Monday, December 13, 2010

A Wasteful Earmark of Monumental Proportions

In Pratt & Whitney’s latest print ad, entitled “Monumental Waste,” the company cleverly reminds Washington lawmakers and other key audiences that despite all the diversionary tactics employed by the GE/Rolls-Royce F136 team, their engine simply attempts to duplicate what the F135 already does, just like a mythical second Washington Monument on the National Mall. Such needless waste, at least $2.9 billion more according to the Defense Department, to stage a farcical split-buy “competition” years from now flies in the face of long-standing, bipartisan presidential and Pentagon policy, as well as basic common sense.

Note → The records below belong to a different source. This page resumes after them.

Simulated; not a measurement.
{"formula": "K2SeS5", "space_group": "P1", "property": "refractive index and optical absorption", "method": {"name": "r²SCAN+rVV10 by independent particles, moved to HSE06's gap, without excitons, local fields, phonons or spin–orbit coupling", "program": "dft", "known_error": "In our tests on 54 crystals with direct gaps over 1.2 eV, it missed the refractive index measured below the gap by 3% on average, while Abbe numbers were about a quarter too high, and absorption near the edge was often only half the measured."}, "notes": ["Local fields, which are strong in a molecule or a molecular ion, would lower the index most along its bonds, and can halve the birefringence.", "The onsets share the error of HSE06's gap. In our tests on 150 semiconductors to which it gave 1 to 4 eV, HSE06 missed the measured gap by 0.3 eV on average, and was up to about 1 eV too narrow in ionic ones.", "Coordinates of k are in the reciprocal axes of the conventional cell.", "The remaining notes are on the crystal's structure and ground state.", "The gap in r²SCAN+rVV10 is typically 20 to 30% too narrow, by our tests."], "structure": {"cell": {"a": 6.483, "b": 6.524, "c": 6.843, "alpha": 64.25, "beta": 69.31, "gamma": 87.05}, "sites": [["K", "1a", 0, 0, 0], ["K", "1a", 0.4369, 0.4611, 0.0614], ["Se", "1a", 0.7345, 0.0424, 0.6151], ["S", "1a", 0.2574, 0.9662, 0.5039], ["S", "1a", 0.513, 0.0153, 0.9455], ["S", "1a", 0.5498, 0.8472, 0.4995], ["S", "1a", 0.7318, 0.4205, 0.3788], ["S", "1a", 0.9349, 0.4856, 0.05]], "relaxed_in": "r²SCAN+rVV10", "starting_structure": "a calculated one from the Alexandria database"}, "values": {"refractive_index_at_long_wavelengths": 2.2, "electronic_permittivity": 4.85, "refractive_index_at_589_nm": 2.55, "refractive_index_at_589_nm_by_polarisation": {"at 42° from b": 2.26, "at 27° from c": 2.55, "at 63° from b": 2.8}, "birefringence_at_long_wavelengths": 0.3, "birefringence_at_589_nm": 0.544, "abbe_number": null, "onset_of_direct_absorption_at_1_per_μm_eV": 2.33, "onset_above_band_gap_eV": 0.18, "onset_of_direct_absorption_at_10_per_μm_eV": 2.45, "direct_absorption_at_589_nm_per_μm": 0, "efficiency_of_an_ideal_solar_cell_0.5_μm_thick_by_direct_absorption_percent": 14.4}, "ground_state": {"method": "r²SCAN+rVV10", "program": "dft", "energy_above_hull_meV_per_atom": 103, "magnetic_order": "none"}, "notes_on_the_results": {"notes": ["Every transition is moved up by 0.70 eV, which makes the least direct gap 2.33 eV, as in HSE06. The band gap in HSE06 is 2.15 eV, and without phonons nothing is absorbed between the two.", "The transition across r²SCAN+rVV10's least direct gap, at a point near k = (0.13, 0.27, 0.38), is weak: its Kane energy 2|p|²/m is 0.33 eV, as a mean over polarisations. No transition at that point up to 3.0 eV higher has a mean Kane energy of 1 eV.", "The polarisations' onsets lie close together: their spread, from where one reaches 1 per μm to where all do, is 0.06 eV.", "Up to 9 eV, the mean ε₂, smoothed by 0.1 eV, has peaks of 4.0 at 2.7 eV, 5.6 at 3.7 eV and 3.5 at 6.4 eV.", "The mean index rises by 0.4282 from 656 to 486 nm, for an Abbe number of 3.6, which doesn't count, since the crystal absorbs at or near those wavelengths.", "Sunlight (AM1.5G) offers 11.5 mA/cm² above the band gap of 2.15 eV, of which a film 500 nm thick on a mirror, with no reflection at its front, absorbs 8.5 by direct transitions. With only the radiative loss of a perfect absorber with that gap, a film's efficiency would be 14.4%."]}, "run_times": {"this_property": ["HSE06 single point with band energies (8 atoms, 64 k-points, bands at 2 k-points): 34 s on 16 vCPUs (Intel Xeon).", "r²SCAN+rVV10 single point with independent-particle optics (8 atoms, 80 k-points, 75 bands, k·p interpolation between the k-points): 46 s on 4 vCPUs (Intel Xeon).", "r²SCAN+rVV10 single point with independent-particle optics (8 atoms, 80 k-points, 1 k-point for the optics, 16 empty bands): 44 s on 4 vCPUs (Intel Xeon).", "Together these used 15 vCPU-minutes."]}}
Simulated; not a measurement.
{"fragment": "cyclo[CCH(O)CHCHCH]", "formula": "C5H4O", "face": "Rh(211)", "about": "Part of a network of reactions for the thermal atomic layer deposition of Rh on itself. The slab was cut from the crystal at rev-vdW-DF2's lattice (a = 3.811 Å), and is 8.4 Å thick, with its lowest 50% of atoms held. It has (111) terraces three atoms wide, between (100) steps. In rev-vdW-DF2's tests of this slab with Cl, CO and an adatom, a finer k-mesh than the energies' moved an energy of adsorption by up to 0.02 eV (1.3%), a wider cell (where the site was the same) by 0.006 eV (0.4%), and more held layers by 0.03 eV (1.7%), where the percentages are of those energies' mean size. The clean slab has no moment in rev-vdW-DF2, but r²SCAN+rVV10 has a magnetic state that is 2 meV an atom lower, which isn't used.", "method": "Plane-wave PAW DFT. rev-vdW-DF2 made the structures and vibrations, from starts that learned potentials proposed, and r²SCAN+rVV10, optB88-vdW and RPBE are single points on those structures. optB88-vdW is close kin to rev-vdW-DF2, so their agreement shows little, and RPBE has no dispersion, so it binds large fragments too weakly. A star marks what is adsorbed. Each fragment is alone in its cell on a clean face, where a film that grows is crowded and rough. Energies are electronic, with no zero-point energy unless they say so. The slab is Rh72, with its lowest 36 atoms held, in a cell of 1.07 nm² by 25 Å, with a dipole correction. Its k-mesh is 2×2 shifted for structures and 3×3 for energies, which are extrapolated from a Gaussian smearing of 0.2 eV. Each energy had a search for lower electronic states. rev-vdW-DF2's also tested for a magnet, and the other methods have spin only where it found one. Free molecules and solids were relaxed in rev-vdW-DF2 too, in cells and meshes of their own, and each method has one cutoff for them and the slab. Atoms count as bonded within 1.22 times the sum of their covalent radii plus 0.1 Å, and hollows of different stacking aren't told apart.", "search": "The learned potential PET-MAD relaxed 112 starts, which were made by docking it at random sites. It then tried 96 changes to the lowest. Another learned potential relaxed 144 more starts. DFT relaxed 2 of the proposed structures.", "known_errors": ["Against 9 binding energies of H, O and small molecules on Ru, Rh and Ir, derived from measurements, the mean absolute error was 0.33 eV (29% of the mean size) in rev-vdW-DF2, 0.49 (43%) in r²SCAN+rVV10, 0.33 (29%) in optB88-vdW and 0.29 (25%) in RPBE. In rev-vdW-DF2, all of them were too strong. RPBE's error is mostly that of NH₃ and two alkanes, which it binds too weakly or not at all. In rev-vdW-DF2, 7 differences between them of over 0.2 eV (0.61 on average) were 25% off, and 100% had the right sign. So rev-vdW-DF2 missed our pass mark (0.2 eV and 25%, with differences under 50% off and 85% right in sign). Trends between faces are barely tested. No measured case had a halogen, a precursor or a large ligand, or was on Mo or a compound.", "A random 75 early fragments were searched again, about three times as hard and from another seed. In rev-vdW-DF2 that found a state over 0.1 eV lower (3% of a mean formation energy) in 6 of them, by at most 0.8 eV. The larger ones among them had had about 50 to 65 starts on PET-MAD, where later ones have 112."], "first_starts_that_became_something_else_on_PET-MAD": {"cyclo[C(O)CCHCHCH]* + H*": 16, "CHCHCHCCHO*": 3, "CCHCHCHCHO*": 3, "CCHCHCHCO* + H*": 2, "others": 6}, "formation_energy_eV": {"reaction": "H2O(g) + 5 CH4(g) → cyclo[CCH(O)CHCHCH]* + 9 H2(g)", "rev-vdW-DF2": 5.05, "r²SCAN+rVV10": 5.49, "optB88-vdW": 5.13, "RPBE": 7.6, "range": "2.55 eV, 44% of their mean size (0.44 eV without RPBE)", "signs": "agree"}, "in_rev-vdW-DF2": {"bonded": "O to 2 Rh; C to 2 Rh; C to 1 Rh (×3)", "bonds_to_the_slab_Å": {"O1–Rh(s)": [2.09, 2.11], "C4–Rh(s)": [2.02, 2.07], "C5–Rh(s)": [2.22], "C7–Rh(s)": [2.25], "C9–Rh(s)": [2.11]}, "own_bonds_Å": {"O1–C2": 1.42, "C2–C4": 1.53, "C4–C5": 1.48, "C5–C7": 1.44, "C2–C9": 1.54, "C7–C9": 1.48}, "bader_charge_e": -0.74, "bader_charges_e": {"O1": -0.95, "C2": 0.51, "C4": -0.21, "C5": -0.09, "C7": -0.1, "C9": -0.09}, "work_function_eV": {"clean": 5.15, "with_it": 4.64}, "d_band_centre_of_the_bonded_atoms_when_clean_eV": -1.78, "largest_move_of_a_slab_atom_Å": 0.24, "wavenumbers_cm-1": "141 215 249 318 325 379 449 473 561 591 685 712 754 832 874 919 942 992 1012 1021 1059 1124 1206 1250 1269 1302 2814 3003 3055 3072", "poses_and_their_eV_above_it_on_the_structures_mesh": [["O to 2 Rh; C to 2 Rh; C to 1 Rh (×3)", 0.0], ["O to 2 Rh; C to 2 Rh; C to 1 Rh (×3)", 0.31]], "structure_Å": "O1 0.00 0.00 0.73; C2 -0.65 1.11 1.33; H3 -0.87 0.80 2.38; C4 -1.96 1.56 0.67; C5 -2.14 2.97 1.12; H6 -3.10 3.37 1.45; C7 -0.86 3.48 1.52; H8 -0.73 4.31 2.21; C9 0.16 2.42 1.35; H10 1.03 2.44 2.02; Rh(s) 0.40 0.17 -1.33; Rh(s) -1.10 -1.64 0.03; Rh(s) -1.73 1.82 -1.37; Rh(s) -3.20 0.12 0.00; Rh(s) -1.42 4.32 -0.49; Rh(s) 0.76 2.74 -0.65"}, "run_times": ["a search for a fragment's poses with the learned potential PET-MAD (82 atoms): 514 s on 16 vCPUs (AMD EPYC).", "relaxations with a learned potential, and not DFT (82 atoms): 24 s on one shared H100.", "rev-vdW-DF2 relaxation of a slab, 3 runs (72 to 82 atoms): 34 to 328 s each on 16 vCPUs (AMD EPYC, Intel Xeon).", "rev-vdW-DF2 single point on a slab, with a search for lower electronic states, 3 runs (72 to 82 atoms): 25 to 769 s each on 16 vCPUs (AMD EPYC, Intel Xeon).", "r²SCAN+rVV10 single point on a slab, with a search for lower electronic states, 2 runs (72 to 82 atoms): 122 to 261 s each on 16 vCPUs (AMD EPYC, Intel Xeon).", "optB88-vdW single point on a slab, with a search for lower electronic states, 2 runs (72 to 82 atoms): 38 to 72 s each on 16 vCPUs (AMD EPYC).", "RPBE single point on a slab, with a search for lower electronic states, 2 runs (72 to 82 atoms): 29 to 127 s each on 16 vCPUs (AMD EPYC, Intel Xeon).", "rev-vdW-DF2 force constants of an adsorbate by finite differences in the DFT code, 2 runs (82 atoms): 1,185 to 1,780 s each on 16 vCPUs (Intel Xeon)."]}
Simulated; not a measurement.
{"formula": "YCuSnS3", "space_group": "Ama2", "property": "large polarons", "method": {"name": "r²SCAN, by Fröhlich's model and Feynman's solution of it, from the band masses, the Born charges and the vibrations at Γ", "program": "our DFT code", "known_error": "In our tests on six simple semiconductors and halides, the electrons' coupling lay within 20% of the value that follows from measurements in five (listed by Devreese, arXiv:cond-mat/0004497) and was half of it in CuCl (whose measured phonon we took from memory), and holes, edges of d or f bands and compounds of Pb, Bi or Po weren't tested."}, "notes": ["Spin–orbit coupling is left out. Where an edge is made of the levels of Sn, other than s levels, it can change that carrier's mass severalfold, and the other values change with the mass.", "Masses are in electron masses, at the polar phonons' energy from each band edge, and α is the Fröhlich coupling. The model leaves out short-range forces, which can trap a carrier whatever its α.", "Here k is in the reciprocal vectors of the cell that is given.", "The remaining notes are on the crystal's structure and ground state.", "r²SCAN puts Cu's and Ag's filled d levels too high, so such a compound's gap is typically 0.6 to 1.1 eV too narrow, and can close."], "values": {"electron_frohlich_coupling": 1.61, "electron_polaron_binding_meV": 52, "electron_polaron_mass_m_e": 1.3, "hole_frohlich_coupling": 1.54, "hole_polaron_binding_meV": 49, "hole_polaron_mass_m_e": 1.2, "mean_longitudinal_polar_phonon_meV": 31}, "structure": {"cell": {"a": 10.291, "b": 12.866, "c": 4.001}, "sites": [["Y", "4a", 0, 0, 0], ["Cu", "4b", 0.25, 0.0261, 0.4711], ["Sn", "4b", 0.25, 0.2435, 0.8345], ["S", "4b", 0.25, 0.4235, 0.4895], ["S", "8c", 0.0695, 0.1345, 0.5022]], "relaxed_in": "r²SCAN", "starting_structure": "a calculated one from the Alexandria database"}, "ground_state": {"method": "r²SCAN", "program": "our DFT code", "energy_above_hull_meV_per_atom": 28, "magnetic_order": "none"}, "repeats": [{"of": "large polarons", "report": ["Large polarons: repeated with the electronic permittivity and Born charges from finite fields in VASP with r²SCAN, and the bands from VASP, at its own edges.", "ε∞ is 8.00 and ε₀ is 19.7, and 1/ε∞ − 1/ε₀, as a mean over directions, is 0.0739. The longitudinal polar modes that screen most lie between 16 and 39 meV.", "Electrons, at the zone-boundary point k = (0, 1, 0): the conductivity mass is 0.88, and α uses ⟨√m⟩² = 1.0. With a mean phonon of 31 meV, α is 1.63 and the length √(ħ/2mω) is 10.8 Å. The polaron is bound by 52.0 meV, and its mass is 1.3. With the band's anisotropy, the coupling is taken to add to the mass as α = 1.95 would in a round band. By direction and band, the masses run from about 0.42 to 2.4 or more, so one mass stands for them only roughly.", "Holes, at Γ: the conductivity mass is 0.87, and α uses ⟨√m⟩² = 0.96. With a mean phonon of 31 meV, α is 1.55 and the length √(ħ/2mω) is 11.3 Å. The polaron is bound by 49.6 meV, and its mass is 1.2. With the band's anisotropy, the coupling is taken to add to the mass as α = 1.72 would in a round band. By direction and band, the masses run from about 0.61 to 2.5 or more, so one mass stands for them only roughly."]}], "notes_on_the_results": {"notes": ["ε∞ is 8.07 and ε₀ is 19.9, and 1/ε∞ − 1/ε₀, as a mean over directions, is 0.0732. The longitudinal polar modes that screen most lie between 16 and 39 meV.", "Electrons, at the zone-boundary point k = (0, 1, 0): the conductivity mass is 0.88, and α uses ⟨√m⟩² = 1.0. Summed over the polar modes, α is 1.61, and with a mean phonon of 31 meV the length √(ħ/2mω) is 10.8 Å. The polaron is bound by 51.5 meV, and its mass is 1.3. With the band's anisotropy, the coupling is taken to add to the polaron's mass as α = 1.93 would in a round band. By direction and band, the masses run from about 0.42 to 2.4 or more, so one mass stands for them only roughly.", "Holes, at Γ: the conductivity mass is 0.88, and α uses ⟨√m⟩² = 0.96. Summed over the polar modes, α is 1.54, and with a mean phonon of 31 meV the length √(ħ/2mω) is 11.2 Å. The polaron is bound by 49.3 meV, and its mass is 1.2. With the band's anisotropy, the coupling is taken to add to the polaron's mass as α = 1.71 would in a round band. By direction and band, the masses run from about 0.62 to 2.5 or more, so one mass stands for them only roughly."]}, "run_times": {"this_property": ["Our DFT code, r²SCAN DFPT Γ-point phonons, permittivity and Born charges with their ground state (12 atoms, 81 k-points, further k-points of its own for the field's response): 1.9 min on 16 vCPUs (Intel Xeon).", "Our DFT code, r²SCAN single point with band energies, 3 runs (12 atoms, 48 k-points): from 17 s (bands at 7 k-points) to 53 s (bands at 56 k-points) on 4 vCPUs (Intel Xeon), summing to 1.8 min.", "Together these used 37 vCPU-minutes."]}}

As James Hackett noted in a November 18th article in The Washington Times, “With the Congressional Budget Office forecasting a $1.3 trillion deficit next year, for the third year in a row of trillion-plus deficits, the Senate action [eliminating additional F136 funding] makes sense. We no longer can afford such costs for hypothetical future savings.”

Yet, some members of Congress, including on the House Armed Services Committee, are so bewitched by the F136 mirage that they are trying to insert – yes, you guessed it – an earmark potentially valued at $465 million into a continuing resolution. This parochial tactic is usually reserved for appropriation bills, not continuing resolutions. Moreover, doing so would betray recent post-election commitments to American taxpayers to pursue a path of fiscal prudence, most notably the abolition of wasteful earmarks.

To make matters worse, GE is seeking $25 million in new tax credits from Massachusetts in return for laying off fewer people than planned in the months to come. This cynical ploy becomes even more distasteful when you take into account the $1.8 billion in military work done at a plant in Lynn, Massachusetts. Yet the corporation still laid off 600 workers there and paid no federal income tax last year on $11 billion in profits by claiming its U.S. operations lost money overall. Undaunted, GE fights on to preserve the unaffordable and underperforming F136 extra engine. Boston Globe columnist Joan Vennochi put it succinctly on November 21 when she wrote, “In other words, GE is demanding $25 million in tax credits for a plant that makes jet engines the Pentagon doesn’t need or want.”

Thanksgiving may be over, but clearly there is at least one more turkey still hanging around. The F136 and the shameful politics that keep it alive have more than earned their just desserts.